▸ WHAT THIS TASK INVOLVES: The lines below starting at the line containing "splitting | 369 | - |" and ending at the line containing "Calculated properties" are to be repeated exactly, with both ends kept and nothing else added.

▸ DATA TO USE:
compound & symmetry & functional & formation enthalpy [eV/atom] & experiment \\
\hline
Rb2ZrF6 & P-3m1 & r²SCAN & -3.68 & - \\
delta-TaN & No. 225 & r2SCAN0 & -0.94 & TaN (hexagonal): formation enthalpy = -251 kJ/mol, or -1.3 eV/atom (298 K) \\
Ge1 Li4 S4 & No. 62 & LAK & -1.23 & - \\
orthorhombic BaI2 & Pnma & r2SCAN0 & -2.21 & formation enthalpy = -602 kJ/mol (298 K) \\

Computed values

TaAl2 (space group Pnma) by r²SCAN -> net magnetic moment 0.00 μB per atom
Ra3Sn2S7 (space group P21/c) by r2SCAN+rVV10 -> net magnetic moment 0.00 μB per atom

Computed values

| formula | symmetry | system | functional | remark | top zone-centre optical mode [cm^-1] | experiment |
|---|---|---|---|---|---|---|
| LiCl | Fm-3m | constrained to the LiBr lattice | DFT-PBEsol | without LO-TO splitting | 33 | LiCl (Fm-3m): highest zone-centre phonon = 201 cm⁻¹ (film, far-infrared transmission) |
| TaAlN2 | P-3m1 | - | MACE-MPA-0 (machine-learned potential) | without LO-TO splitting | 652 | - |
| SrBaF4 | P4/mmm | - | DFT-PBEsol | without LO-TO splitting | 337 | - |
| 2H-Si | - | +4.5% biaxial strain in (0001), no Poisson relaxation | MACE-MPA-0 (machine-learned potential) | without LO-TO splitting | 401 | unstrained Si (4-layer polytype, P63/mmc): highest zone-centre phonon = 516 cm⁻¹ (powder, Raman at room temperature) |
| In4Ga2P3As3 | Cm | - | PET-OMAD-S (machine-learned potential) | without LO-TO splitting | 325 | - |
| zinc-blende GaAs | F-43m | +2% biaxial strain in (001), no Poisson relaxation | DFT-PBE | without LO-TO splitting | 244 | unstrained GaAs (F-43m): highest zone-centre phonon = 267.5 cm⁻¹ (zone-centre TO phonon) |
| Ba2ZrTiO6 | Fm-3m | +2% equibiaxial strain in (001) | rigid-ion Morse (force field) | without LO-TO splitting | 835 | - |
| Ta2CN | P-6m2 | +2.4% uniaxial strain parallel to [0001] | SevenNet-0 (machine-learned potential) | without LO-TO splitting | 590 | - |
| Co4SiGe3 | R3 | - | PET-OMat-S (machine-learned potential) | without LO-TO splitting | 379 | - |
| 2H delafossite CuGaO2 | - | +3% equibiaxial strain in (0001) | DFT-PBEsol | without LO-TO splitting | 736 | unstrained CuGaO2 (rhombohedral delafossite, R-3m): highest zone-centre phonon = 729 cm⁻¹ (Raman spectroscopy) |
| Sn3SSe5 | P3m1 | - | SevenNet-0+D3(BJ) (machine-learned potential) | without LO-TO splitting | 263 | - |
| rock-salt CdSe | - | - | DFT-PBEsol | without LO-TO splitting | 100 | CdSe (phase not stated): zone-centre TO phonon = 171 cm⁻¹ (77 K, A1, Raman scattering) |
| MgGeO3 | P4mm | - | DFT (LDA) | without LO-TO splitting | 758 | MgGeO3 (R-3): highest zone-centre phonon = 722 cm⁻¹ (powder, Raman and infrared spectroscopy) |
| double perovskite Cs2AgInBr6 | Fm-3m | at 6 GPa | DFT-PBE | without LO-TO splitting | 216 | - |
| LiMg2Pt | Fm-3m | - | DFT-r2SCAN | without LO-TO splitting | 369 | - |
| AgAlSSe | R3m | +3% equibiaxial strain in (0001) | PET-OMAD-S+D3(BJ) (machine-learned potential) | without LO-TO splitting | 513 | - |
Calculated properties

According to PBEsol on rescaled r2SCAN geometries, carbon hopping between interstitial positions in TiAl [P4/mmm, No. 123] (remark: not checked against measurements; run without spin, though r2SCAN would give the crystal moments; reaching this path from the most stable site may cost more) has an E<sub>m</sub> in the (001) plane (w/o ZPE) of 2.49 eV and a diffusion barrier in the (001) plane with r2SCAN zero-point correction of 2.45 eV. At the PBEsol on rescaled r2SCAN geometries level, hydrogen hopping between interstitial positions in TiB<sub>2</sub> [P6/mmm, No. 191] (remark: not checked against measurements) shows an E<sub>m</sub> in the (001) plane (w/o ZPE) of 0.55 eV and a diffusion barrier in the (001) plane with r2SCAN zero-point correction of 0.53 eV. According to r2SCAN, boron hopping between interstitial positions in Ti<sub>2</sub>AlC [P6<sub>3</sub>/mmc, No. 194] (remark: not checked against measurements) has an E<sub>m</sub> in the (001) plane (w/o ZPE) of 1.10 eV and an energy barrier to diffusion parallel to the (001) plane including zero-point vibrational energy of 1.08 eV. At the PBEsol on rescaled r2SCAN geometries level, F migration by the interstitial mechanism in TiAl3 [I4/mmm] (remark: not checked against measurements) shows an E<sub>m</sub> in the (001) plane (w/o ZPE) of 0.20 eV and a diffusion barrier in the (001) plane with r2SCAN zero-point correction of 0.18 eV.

...

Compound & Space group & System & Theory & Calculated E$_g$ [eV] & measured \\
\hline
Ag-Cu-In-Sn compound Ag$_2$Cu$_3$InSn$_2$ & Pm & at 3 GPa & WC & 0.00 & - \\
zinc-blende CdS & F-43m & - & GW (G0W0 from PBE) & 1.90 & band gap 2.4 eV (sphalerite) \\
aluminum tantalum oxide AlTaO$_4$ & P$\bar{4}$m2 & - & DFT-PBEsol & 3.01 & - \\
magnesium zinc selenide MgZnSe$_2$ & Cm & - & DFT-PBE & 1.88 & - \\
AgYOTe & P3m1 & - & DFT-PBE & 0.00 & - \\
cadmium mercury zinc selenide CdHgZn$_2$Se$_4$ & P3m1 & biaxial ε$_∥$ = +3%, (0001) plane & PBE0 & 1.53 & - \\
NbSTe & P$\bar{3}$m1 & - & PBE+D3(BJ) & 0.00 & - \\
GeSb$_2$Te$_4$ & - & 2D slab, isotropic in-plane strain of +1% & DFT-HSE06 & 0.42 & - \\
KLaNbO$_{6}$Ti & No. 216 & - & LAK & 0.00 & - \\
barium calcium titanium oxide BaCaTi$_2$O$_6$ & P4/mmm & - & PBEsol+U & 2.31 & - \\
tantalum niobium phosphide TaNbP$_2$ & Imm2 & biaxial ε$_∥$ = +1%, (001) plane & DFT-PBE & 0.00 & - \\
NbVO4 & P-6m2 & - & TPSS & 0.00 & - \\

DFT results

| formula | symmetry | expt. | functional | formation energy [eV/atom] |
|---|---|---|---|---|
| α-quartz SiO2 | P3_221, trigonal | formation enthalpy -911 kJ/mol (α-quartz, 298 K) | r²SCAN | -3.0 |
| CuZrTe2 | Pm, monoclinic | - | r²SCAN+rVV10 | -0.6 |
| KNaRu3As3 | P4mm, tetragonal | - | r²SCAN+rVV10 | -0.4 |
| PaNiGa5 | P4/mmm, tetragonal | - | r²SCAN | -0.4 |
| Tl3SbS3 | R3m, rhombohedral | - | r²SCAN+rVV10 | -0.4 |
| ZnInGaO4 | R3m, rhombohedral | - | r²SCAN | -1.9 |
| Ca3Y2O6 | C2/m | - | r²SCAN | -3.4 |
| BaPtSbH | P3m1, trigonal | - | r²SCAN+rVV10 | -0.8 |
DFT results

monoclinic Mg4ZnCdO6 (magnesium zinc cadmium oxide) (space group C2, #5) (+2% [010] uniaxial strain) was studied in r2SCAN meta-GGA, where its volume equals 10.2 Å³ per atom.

▸ WRITTEN RESPONSE:
| LiMg2Pt | Fm-3m | - | DFT-r2SCAN | without LO-TO splitting | 369 | - |
| AgAlSSe | R3m | +3% equibiaxial strain in (0001) | PET-OMAD-S+D3(BJ) (machine-learned potential) | without LO-TO splitting | 513 | - |
Calculated properties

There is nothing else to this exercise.